Fall is the best time of the year to overseed your existing lawn or establish a new lawn. If your lawn is a bit thin, has bare patches or needs good care, now is the time to take care of it so it can become thoroughly established before warm temperatures arrive in spring.
Overseeding A Weak Lawn
A weak lawn may have thin or scraggly patches, seem overrun with weeds or have bare patches that are difficult to keep green and lush. Overseeding can help eliminate these problem areas and create a more consistent, luxurious lawn.
- Spray broadleaf weeds with a selective herbicide and wait 2 weeks for the weeds to disappear. Some herbicides will require a longer waiting period to ensure they do not interfere with germination. Several treatments may be necessary if the yard is thick with weeds.
- Take a soil sample of your lawn to determine the pH. A garden extension service can help determine pH levels, or home test kits are available. Rick’s provides one free pH test, each one thereafter costs only $1. We also provide a full NPK test for $15.
- Mow shorter than normal and rake clean to remove unnecessary debris that may keep seeds from reaching the soil.
- Core aerate if you have compacted soil or heavy thatch. Remove the cores and dispose of them properly to keep the soil light and airy for seeding.
- Apply starter fertilizer and lime if determined to be needed by the pH test, or choose a grass type that will thrive in your soil’s conditions.
- Dethatch your lawn if thatch is thicker than ½ inch. This can be done with heavy raking or a special dethatching rake may be necessary in extreme cases.
- Overseed with the proper seed. If core aerating, lightly topdress with topsoil or humus.
- If needed, cover the freshly seeded area with netting or hay to discourage birds or other wildlife from consuming the seed before it grows.
- Water daily until grass has germinated, then soak once a week to encourage deep root growth.
- Fertilize in late fall with fall fertilizer.
Seeding A New Lawn
If you have no existing lawn or the entire ground is overrun with nothing but weeds, it may be best to start from scratch and create the lawn of your dreams.

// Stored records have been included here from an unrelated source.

ML estimates for real and hypothetical materials (not calculations):

Formula & Symmetry & Case & Method & Remark & Result \\
\hline
amorphous Zn14Hf10Te76 & - & - & ML-r2SCAN+rVV10 & a learned potential made the glass & Young's modulus 24.5 GPa \\
Zn$_{0.56}$As$_{0.44}$ glass & - & - & ML-r2SCAN+rVV10 & a learned potential made the glass & Young's modulus 53 GPa \\
BaCdPd4Br8 & Pmm2 & - & ML-r2SCAN+rVV10 & - & shear modulus 9.4 GPa \\
TiMn6P4 & P-6m2 & - & ML-r²SCAN & - & plasma frequency 1.75 eV \\
amorphous Zr78O22 oxide & - & - & ML-r2SCAN with HSE06's shift & a learned potential made the glass; this method failed a lab check & predicted Tauc gap 5.08 eV \\
PbS (110) (Fm-3m)/TmNiSb (100) (F-43m) heterojunction, coincidence cell 2 & - & - & ML-r2SCAN+rVV10 with HSE06 band edges & 4f levels left out & valence offset (film less substrate) -0.82 eV \\
calcium zinc oxide CaZnO$_{2}$ & No. 123 & Ca diffusion via vacancies, ion charge: 2, path: the easiest & ML-r2SCAN on a learned potential's paths & - & migration barrier 1.14 eV \\
nickel iron oxide Ni$_{3}$Fe$_{2}$O$_{8}$ & No. 12 & - & ML-HSE06 & - & predicted band gap 0.85 eV \\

# A fitted model's guesses for known or invented materials (not calculations)

C1 Pb1 Ti3 (space group Pm-3m) by ML-r2SCAN → transverse wave speed cT 3.06 km s⁻¹
Ga3 Ge1 Ta2 (space group Amm2) by ML-r2SCAN → transverse wave speed cT 2.95 km s⁻¹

## K2TiSi6O15 (Cc)
ML-DFT (r2SCAN) results
hole effective mass: 7.9 m₀

## KBa2Si3As2P4 (#2)
ML-r2SCAN+rVV10 results
hole effective mass: 0.93 m₀

## RaSrNBr (#1)
ML-r2SCAN+rVV10 results
hole effective mass: 7.3 m₀

## K4Pa2S6·4H2O (#64)
ML-DFT (r2SCAN) results
hole effective mass: 11.5 m₀

## C30H38O12 (#2)
ML-r2SCAN+rVV10 results
hole effective mass: 10.7 m₀

## Ca2HfSnN4 (#12)
ML-r2SCAN+rVV10 results
hole effective mass: 0.81 m₀

## Sr2MgSi2O7 (strontium magnesium disilicate) (#113)
ML-DFT (r2SCAN) results
hole effective mass: 5.4 m₀

## GaSbO4 (gallium antimonate) (#109)
ML-DFT (r2SCAN) results
hole effective mass: 1.61 m₀

## C4H6N11RbO2 (C2/c)
ML-r2SCAN+rVV10 results
hole effective mass: 11.7 m₀

## Sr2Al2O5 (#8)
ML-r2SCAN+U results
hole effective mass: 2.52 m₀

## TlAlSiO4 (#62)
ML-DFT (r2SCAN) results
hole effective mass: 2.88 m₀

## Ra8Li8Cr3RhF48 (#2)
ML-r2SCAN+U results
hole effective mass: 16.0 m₀

## PtS (platinum(II) sulfide) (#139)
ML-r2SCAN+rVV10 results
hole effective mass: 0.79 m₀

## (ClO2)BiF6 (P2/c)
ML-r2SCAN+rVV10 results
hole effective mass: 12.3 m₀

## Cd2GeO4 (cadmium orthogermanate) (#62)
ML-r2SCAN+rVV10, averaged at 300 K results
direction-averaged hole mass: 2.35 m₀

## C10H8O8Ru (#15)
ML-r2SCAN+rVV10 results
hole effective mass: 10.3 m₀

# Predictions of a model fitted to DFT for materials that may not exist (not calculations)

triclinic Ti$_{3}$Ge$_{4}$Sb$_{2}$O$_{19}$ (No. 2) was studied in ML-r²SCAN+rVV10, where its ΔH$_{f}$ equals -2.3 eV/atom.
Within ML-r²SCAN+rVV10, C8H6N2O5W (P-1) is found to have an effective mass of holes of 8 m_e.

- Kill existing vegetation with nonselective herbicide. If you want to preserve nearby trees or shrubs, take steps to protect that vegetation from the treatment.
- Take a soil sample of your lawn to determine the pH. A testing kit can provide a good pH estimate, or a gardening center or garden extension service can provide a more precise evaluation. Rick’s provides one free pH test, each one thereafter costs only $1. We also provide a full NPK test for $15.
- Prepare soil by breaking up the surface with a rake or spade using a crisscross pattern. All large lumps should be broken up, and any large rocks should be removed.
- Broadcast starter fertilizer, lime and gypsum as determined by the pH test. This will provide a nutrition boost for fresh seeds.
- Spread topsoil or humus to a ½ inch depth for appropriate planting.
- Rototill to a depth of 4 inches and grade smooth. This will mix all the top layers together for uniform soil and nutrition, ensuring even turf growth.
- Sow proper seed and mulch lightly with salt hay to control erosion and conserve moisture.
- Water daily until grass has germinated, then soak once a week to encourage deeper root growth to resist droughts and repel weeds.
- Fertilize in late fall with fall fertilizer to provide nutrition throughout the season.
Not every lawn will thrive with the same type of grass seed. Allow our staff to help you select the seed that best suits your needs, soil type and planting conditions. Apply at the recommended rate and incorporate into the top ¼” of soil. Do not bury the seed or it may not germinate evenly.
No matter what the condition of your lawn, fall is the best time to take steps to help it rejuvenate so you have an amazing lawn to enjoy in spring.